§ Assignment: All records are to be restated exactly, each line as it reads.

§ Data for this exercise:
According to GFN1-xTB (tight binding), TaSi3C4 [P3m1] has a near-Fermi-level density of states (DOS, window half-width ≈ 0.4 eV) of 0.350 states/eV per atom.

According to SevenNet-0 (machine-learned potential), Si2CGe [Pmn21] has an E_f of 0.33 eV per atom.

According to PBE+D3, a neutral arsenic vacancy defect (Vac_As) in Mg3PAs [Pmm2] (30 atoms per supercell) (remark: doubtful: a missing or small moment may come from starting with too little spin, or none) has a net spin magnetization integrated over the cell of 0.000 μB and a largest local spin magnetic moment μ_spin of 0.000 μB.

At the PET-OMAD-S (machine-learned potential) level, AlB2 (11-20) [P6/mmm] (12.0 Å thick) shows a γ_surf of 2.12 J m-2.

According to PW91, Mg3HgSTe3 (11-20) [P3m1] (11.1 Å thick) (remark: doubtful: it includes the strain energy of another functional's geometry) has a γ_surf of 0.24 J m-2.

According to MS2, hcp Ag (11-20) (8.8 Å thick) has a workfunction of 4.18 eV. As measured, Ag (phase not stated) has a work function of 4.46 eV (average over surfaces).

According to LDA, MgO (001) [Fm-3m] (6.2 Å thick) has an E_vac − E_VBM of 5.52 eV. In the lab, MgO (Fm-3m) shows an ionisation energy of 9.1 eV (UPS).

According to PBEsol, Rb3TlGa4Se4Te4 [C222] has an E_f of -0.69 eV per atom.

At the PBE0@PBE level, the (10-11) facet of lonsdaleite (C) [P6_3/mmc] (d_slab = 6.8 Å, hydrogen termination) shows an E_vac − E_CBM of 0.41 eV.

At the PET-MAD-S 1.6 (machine-learned potential) level, trirutile MgTa2O6 (001) (18.5 Å thick) shows a γ_surf of 2.27 J m-2.

According to PET-OMat-S (machine-learned potential), B substituting for C (site 3 of 6) in TaSi5C6 [P3m1] (1 in 24) has a ΔE_sub of 1.85 eV.

At the r2SCAN level, CoNiSi4 (100) [C2/m] (18.5 Å thick) shows a workfunction of 5.04 eV.

At the LDA level, the (10-10) surface of Cu2Al3 [P-3m1] (14.4 Å film) (remark: doubtful: it includes the strain energy of another functional's geometry) shows a γ_surf of 1.74 J m-2.

At the vdW-DF2 level, the (100) surface of MgPb [C2/m] (11.0 Å film) shows a workfunction of 3.67 eV.

At the r2SCAN level, Cs2ScInF6 [Fm-3m] (remark: doubtful: it includes the strain energy of another functional's geometry) shows an E_f of -3.31 eV per atom.

At the PBE level, Cd2TeS [P-4m2] shows an average volume per atom of 30.9 Å3/atom.

According to PW91, a neutral Te vacancy in Ge4TeSe3 [R3m] (32-atom cell) has a computed E_LUMO − E_HOMO of 0.177 eV.

At the r2SCAN level, oxygen-site fluorine (F_O) (next to 3 Ni) in Ni3Zn2O8 [P6_3mc] (on 1 of 16 sublattice sites) (remark: doubtful: the moment doesn't fit the electron count, so bands are partly filled on this k-mesh) shows a net spin magnetization integrated over the cell of 2.124 μB and a largest local spin magnetic moment μ_spin of 0.573 μB.

According to PET-MAD-S 1.6 (machine-learned potential), AuGa [Pnma] has an average volume per atom of 17.8 Å3/atom. When AuGa (Pnma) is measured, the volume is 17.14 Å³/atom (diffraction).

At the HSE06@PBE level, neutral interstitial silicon (Si_i) in β-Si3N4 (28 atoms per supercell) shows a computed max. energy gap near E_F of 2.829 eV and a computed E_LUMO − E_HOMO of 1.155 eV. Measurements on undoped Si3N4 (c (cubic), Fd-3m) find a band gap of 4.8 eV.

At the PBEsol level, a neutral vanadium vacancy defect (Va_V) in InVC2 [R3m] (28-atom host supercell, chemical potentials taken from the elemental phases) shows a formation energy E_f of 3.16 eV.

At the r2SCAN+SOC level, a neutral Sb interstitial in In6As5Sb [Pm] (24-atom cell, from the pure elements) (remark: doubtful: it includes the strain energy of another functional's geometry) shows a formation energy E_f of 3.28 eV.

At the PBEsol level, nickel-site gold (Au_Ni) (site 1 of 2) in Ni3Fe [I4/mmm] (on 1 of 24 sublattice sites) shows a near-Fermi-level density of states (DOS, window half-width ≈ 0.4 eV) of 0.961 states/eV per atom, a spin polarisation in the vicinity of the Fermi level of -54.48 %, a net spin magnetization integrated over the cell of 35.79 μB and a largest local spin magnetic moment μ_spin of 2.768 μB.

At the PBE+D3(BJ) level, selenium-site chlorine (Cl_Se) in a sheet of GeSe (biaxial ε_∥ = -1%, doping level 1 in 16) (remark: doubtful: it includes the strain energy of another functional's geometry) shows a ΔE_sub of 0.51 eV.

§ Solution for this problem:
According to GFN1-xTB (tight binding), TaSi3C4 [P3m1] has a near-Fermi-level density of states (DOS, window half-width ≈ 0.4 eV) of 0.350 states/eV per atom.

According to SevenNet-0 (machine-learned potential), Si2CGe [Pmn21] has an E_f of 0.33 eV per atom.

According to PBE+D3, a neutral arsenic vacancy defect (Vac_As) in Mg3PAs [Pmm2] (30 atoms per supercell) (remark: doubtful: a missing or small moment may come from starting with too little spin, or none) has a net spin magnetization integrated over the cell of 0.000 μB and a largest local spin magnetic moment μ_spin of 0.000 μB.

At the PET-OMAD-S (machine-learned potential) level, AlB2 (11-20) [P6/mmm] (12.0 Å thick) shows a γ_surf of 2.12 J m-2.

According to PW91, Mg3HgSTe3 (11-20) [P3m1] (11.1 Å thick) (remark: doubtful: it includes the strain energy of another functional's geometry) has a γ_surf of 0.24 J m-2.

According to MS2, hcp Ag (11-20) (8.8 Å thick) has a workfunction of 4.18 eV. As measured, Ag (phase not stated) has a work function of 4.46 eV (average over surfaces).

According to LDA, MgO (001) [Fm-3m] (6.2 Å thick) has an E_vac − E_VBM of 5.52 eV. In the lab, MgO (Fm-3m) shows an ionisation energy of 9.1 eV (UPS).

According to PBEsol, Rb3TlGa4Se4Te4 [C222] has an E_f of -0.69 eV per atom.

At the PBE0@PBE level, the (10-11) facet of lonsdaleite (C) [P6_3/mmc] (d_slab = 6.8 Å, hydrogen termination) shows an E_vac − E_CBM of 0.41 eV.

At the PET-MAD-S 1.6 (machine-learned potential) level, trirutile MgTa2O6 (001) (18.5 Å thick) shows a γ_surf of 2.27 J m-2.

According to PET-OMat-S (machine-learned potential), B substituting for C (site 3 of 6) in TaSi5C6 [P3m1] (1 in 24) has a ΔE_sub of 1.85 eV.

At the r2SCAN level, CoNiSi4 (100) [C2/m] (18.5 Å thick) shows a workfunction of 5.04 eV.

At the LDA level, the (10-10) surface of Cu2Al3 [P-3m1] (14.4 Å film) (remark: doubtful: it includes the strain energy of another functional's geometry) shows a γ_surf of 1.74 J m-2.

At the vdW-DF2 level, the (100) surface of MgPb [C2/m] (11.0 Å film) shows a workfunction of 3.67 eV.

At the r2SCAN level, Cs2ScInF6 [Fm-3m] (remark: doubtful: it includes the strain energy of another functional's geometry) shows an E_f of -3.31 eV per atom.

At the PBE level, Cd2TeS [P-4m2] shows an average volume per atom of 30.9 Å3/atom.

According to PW91, a neutral Te vacancy in Ge4TeSe3 [R3m] (32-atom cell) has a computed E_LUMO − E_HOMO of 0.177 eV.

At the r2SCAN level, oxygen-site fluorine (F_O) (next to 3 Ni) in Ni3Zn2O8 [P6_3mc] (on 1 of 16 sublattice sites) (remark: doubtful: the moment doesn't fit the electron count, so bands are partly filled on this k-mesh) shows a net spin magnetization integrated over the cell of 2.124 μB and a largest local spin magnetic moment μ_spin of 0.573 μB.

According to PET-MAD-S 1.6 (machine-learned potential), AuGa [Pnma] has an average volume per atom of 17.8 Å3/atom. When AuGa (Pnma) is measured, the volume is 17.14 Å³/atom (diffraction).

At the HSE06@PBE level, neutral interstitial silicon (Si_i) in β-Si3N4 (28 atoms per supercell) shows a computed max. energy gap near E_F of 2.829 eV and a computed E_LUMO − E_HOMO of 1.155 eV. Measurements on undoped Si3N4 (c (cubic), Fd-3m) find a band gap of 4.8 eV.

At the PBEsol level, a neutral vanadium vacancy defect (Va_V) in InVC2 [R3m] (28-atom host supercell, chemical potentials taken from the elemental phases) shows a formation energy E_f of 3.16 eV.

At the r2SCAN+SOC level, a neutral Sb interstitial in In6As5Sb [Pm] (24-atom cell, from the pure elements) (remark: doubtful: it includes the strain energy of another functional's geometry) shows a formation energy E_f of 3.28 eV.

At the PBEsol level, nickel-site gold (Au_Ni) (site 1 of 2) in Ni3Fe [I4/mmm] (on 1 of 24 sublattice sites) shows a near-Fermi-level density of states (DOS, window half-width ≈ 0.4 eV) of 0.961 states/eV per atom, a spin polarisation in the vicinity of the Fermi level of -54.48 %, a net spin magnetization integrated over the cell of 35.79 μB and a largest local spin magnetic moment μ_spin of 2.768 μB.

At the PBE+D3(BJ) level, selenium-site chlorine (Cl_Se) in a sheet of GeSe (biaxial ε_∥ = -1%, doping level 1 in 16) (remark: doubtful: it includes the strain energy of another functional's geometry) shows a ΔE_sub of 0.51 eV.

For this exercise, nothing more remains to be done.